Studio Kai, the animation studio behind Umamusume: Pretty Derby and several other popular anime series, faces potential insolvency. Japanese outlet Gamebiz reports the studio posted a net loss of 248 million yen ($1.5 million) in its most recent fiscal year, its seventh consecutive year in the red. Cumulative losses now stand at 565 million yen, roughly $3.5 million.
The studio has never reported a profit since its founding, despite a catalog of commercially successful titles. Over seven consecutive years of operating losses, that amounts to an average annual deficit of around 80 million yen ($500,000).
Studio Kai’s insolvency risk and its hit titles
The Umamusume: Pretty Derby franchise anchors Studio Kai’s recent output. The studio animated the second season, which ranks among the best-selling anime Blu-ray releases in Japanese history, surpassed only by Demon Slayer: Mugen Train in 2021. Other productions include Skeleton Knight in Another World (2022), the third Umamusume season (2023), and Sentenced to Be a Hero, which aired earlier in 2026 to a strong audience response.
Two more projects are in development: a second season of Skeleton Knight and a fourth season of Umamusume. Both titles have established fan bases and commercial track records, making the studio’s pattern of losses harder to account for on paper. No release dates for either project have been confirmed.
How anime economics drive this outcome
The disconnect between a show’s commercial performance and a studio’s financial results is a structural issue in Japan’s animation industry. Production committees typically fund anime series, pooling money from broadcasters, publishers, streaming platforms, and merchandise companies. The animation studio receives a production fee but retains few rights to downstream revenue from Blu-ray sales, licensing, or merchandise.
Even when Umamusume performs well commercially, most of that revenue flows to committee members rather than to Studio Kai. Blu-ray sales in particular tend to benefit the rights-holding entities in a production committee, not the studio that animated the show. This is not unique to Studio Kai. Many animation studios in Japan operate on thin margins regardless of how their shows perform commercially.
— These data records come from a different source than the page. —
Approximate values from a learned model for real and hypothetical materials (not first-principles results)

ML-r2SCAN with hybrid band edges run on film of amorphous Ca0.7Si0.3O1.3 on Si (remark: a learned potential made the glass; this method failed a lab check) finished: ΔEc (insulator relative to the semiconductor) = 1.8 eV
ML-r2SCAN with hybrid band edges run on film of amorphous Sr2Y2O5 on 4H-SiC (remark: a learned potential made the glass; this method failed a lab check) finished: ΔEc (insulator relative to the semiconductor) = -0.4 eV
ML-r2SCAN with hybrid band edges run on film of amorphous Hf0.8Al0.2O1.9 on In2AsP (remark: a learned potential made the glass; this method failed a lab check) finished: ΔEc (insulator relative to the semiconductor) = 3.1 eV
ML-r2SCAN with hybrid band edges run on amorphous Al0.5Si0.5O1.27N0.32 on 4H-SiC (remark: a learned potential made the glass; this method failed a lab check) finished: ΔEc (insulator relative to the semiconductor) = 1.7 eV
ML-r2SCAN with hybrid band edges run on amorphous Ta0.8Hf0.2O2.4 on AlGaAs2 (remark: a learned potential made the glass; this method failed a lab check) finished: ΔEc (insulator relative to the semiconductor) = 0.5 eV
ML-r2SCAN with hybrid band edges run on film of amorphous Tm0.6Hf0.4O1.7 on Si3Ge (remark: a learned potential made the glass; this method failed a lab check; 4f levels left out) finished: ΔEc (insulator relative to the semiconductor) = 2.0 eV
ML-r2SCAN with hybrid band edges run on film of amorphous Si0.7Zn0.3O1.7 on InGaAs2 (remark: a learned potential made the glass; this method failed a lab check) finished: ΔEc (insulator relative to the semiconductor) = 3.2 eV
ML-r2SCAN with hybrid band edges run on film of amorphous Sc0.8Lu0.2O1.5 on single-layer MoS2 (remark: a learned potential made the glass; this method failed a lab check) finished: ΔEc (insulator relative to the semiconductor) = 3.0 eV
ML-r2SCAN with hybrid band edges run on film of amorphous Ti0.6La0.4O1.1N0.47 on Ga2AsSb (remark: a learned potential made the glass; this method failed a lab check) finished: ΔEc (insulator relative to the semiconductor) = 1.4 eV
ML-r2SCAN with hybrid band edges run on amorphous B0.9Dy0.1O1.5 on InP (remark: a learned potential made the glass; this method failed a lab check; 4f levels left out) finished: ΔEc (insulator relative to the semiconductor) = 4.6 eV
ML-r2SCAN with hybrid band edges run on film of amorphous Hf0.6Sc0.4O1.8 on GaN (remark: a learned potential made the glass; this method failed a lab check) finished: ΔEc (insulator relative to the semiconductor) = 1.8 eV
ML-r2SCAN with hybrid band edges run on film of amorphous Y0.8Ga0.2O1.5 on Si (remark: a learned potential made the glass; this method failed a lab check) finished: ΔEc (insulator relative to the semiconductor) = 1.4 eV
ML-r2SCAN with hybrid band edges run on film of amorphous LuO1.09P0.27 on 4H-SiC (remark: a learned potential made the glass; this method failed a lab check) finished: ΔEc (insulator relative to the semiconductor) = 0.0 eV
ML-r2SCAN with hybrid band edges run on film of amorphous Ga0.8La0.2O1.5 on Si (remark: a learned potential made the glass; this method failed a lab check) finished: ΔEc (insulator relative to the semiconductor) = 0.1 eV
ML-r2SCAN with hybrid band edges run on film of amorphous Al0.9P0.1O1.6 on Ge7Sn (remark: a learned potential made the glass; this method failed a lab check) finished: ΔEc (insulator relative to the semiconductor) = 3.5 eV
ML-r2SCAN with hybrid band edges run on film of amorphous P0.9Nd0.1O2.4 on 4H-SiC (remark: a learned potential made the glass; this method failed a lab check; 4f levels left out) finished: ΔEc (insulator relative to the semiconductor) = 4.6 eV
ML-r2SCAN with hybrid band edges run on film of amorphous La0.6Zr0.4O1.24P0.31 on 4H-SiC (remark: a learned potential made the glass; this method failed a lab check) finished: ΔEc (insulator relative to the semiconductor) = 0.2 eV
ML-r2SCAN with hybrid band edges run on amorphous Hf0.7Ba0.3O1.7 on GaN (remark: a learned potential made the glass; this method failed a lab check) finished: ΔEc (insulator relative to the semiconductor) = 1.9 eV
ML-r2SCAN with hybrid band edges run on amorphous Ta0.7Tm0.3O2.2 on monolayer MoS2 (remark: a learned potential made the glass; this method failed a lab check; 4f levels left out) finished: ΔEc (insulator relative to the semiconductor) = 1.6 eV
ML-r2SCAN with hybrid band edges run on film of amorphous Hf0.7Si0.3O2 on single-layer MoS2 (remark: a learned potential made the glass; this method failed a lab check) finished: ΔEc (insulator relative to the semiconductor) = 2.4 eV
ML-r2SCAN with hybrid band edges run on film of amorphous Ho0.5Sc0.5O0.91N0.39 on GaN (remark: a learned potential made the glass; this method failed a lab check; 4f levels left out) finished: ΔEc (insulator relative to the semiconductor) = 1.0 eV
ML-r2SCAN with hybrid band edges run on film of amorphous Y2O3 on InAs (remark: a learned potential made the glass; this method failed a lab check) finished: ΔEc (insulator relative to the semiconductor) = 3.1 eV
ML-r2SCAN with hybrid band edges run on film of amorphous La0.7Er0.3O1.5 on single-layer MoS2 (remark: a learned potential made the glass; this method failed a lab check; 4f levels left out) finished: ΔEc (insulator relative to the semiconductor) = 3.7 eV
ML-r2SCAN with hybrid band edges run on film of amorphous Nd0.6Al0.4O0.91N0.39 on InP (remark: a learned potential made the glass; this method failed a lab check; 4f levels left out) finished: ΔEc (insulator relative to the semiconductor) = 2.0 eV
ML-r2SCAN with hybrid band edges run on film of amorphous Y0.6Zr0.4O1.7 on single-layer WSe2 (remark: a learned potential made the glass; this method failed a lab check) finished: ΔEc (insulator relative to the semiconductor) = 2.3 eV
ML-r2SCAN with hybrid band edges run on film of amorphous Tm0.8Nb0.2O1.7 on 3C-SiC (remark: a learned potential made the glass; this method failed a lab check; 4f levels left out) finished: ΔEc (insulator relative to the semiconductor) = 2.3 eV
ML-r2SCAN with hybrid band edges run on amorphous Zr0.8Zn0.2O1.63N0.18 on 4H-SiC (remark: a learned potential made the glass; this method failed a lab check) finished: ΔEc (insulator relative to the semiconductor) = 0.1 eV
ML-r2SCAN with hybrid band edges run on film of amorphous PO2 on GaN (remark: a learned potential made the glass; this method failed a lab check) finished: ΔEc (insulator relative to the semiconductor) = 4.9 eV
ML-r2SCAN with hybrid band edges run on film of amorphous NdO1.09N0.27 on Ge (remark: a learned potential made the glass; this method failed a lab check; 4f levels left out) finished: ΔEc (insulator relative to the semiconductor) = 1.7 eV
ML-r2SCAN with hybrid band edges run on film of amorphous LaTaO4 on In2AsP (remark: a learned potential made the glass; this method failed a lab check) finished: ΔEc (insulator relative to the semiconductor) = 2.8 eV
ML-r2SCAN with hybrid band edges run on film of amorphous Zr0.8Y0.2O1.9 on single-layer MoS2 (remark: a learned potential made the glass; this method failed a lab check) finished: ΔEc (insulator relative to the semiconductor) = 2.3 eV
ML-r2SCAN with hybrid band edges run on film of amorphous Pb0.7Ta0.3O1.45 on GaN (remark: a learned potential made the glass; this method failed a lab check) finished: ΔEc (insulator relative to the semiconductor) = 0.5 eV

A catalog of popular titles and zero profitable years fits this pattern closely.
Krafton’s ownership and Studio Kai’s finances
Studio Kai is a subsidiary of ADK Holdings, which South Korean publisher Krafton acquired in 2025 for 75 billion yen ($517 million). That corporate backing gives Studio Kai a financial safety net that an independent studio would not have, making an immediate closure considerably less probable than the balance sheet numbers alone suggest.
The persistent losses may also reflect deliberate tax structuring within the ADK Holdings group. In Japan’s entertainment industry, concentrating costs at the studio level while profits accumulate in licensing or rights-holding entities higher up is a recognized arrangement. A studio can record losses indefinitely under this structure while the wider group remains profitable. ADK Holdings and Studio Kai have not commented on the Gamebiz report or disclosed plans to address the studio’s financial position.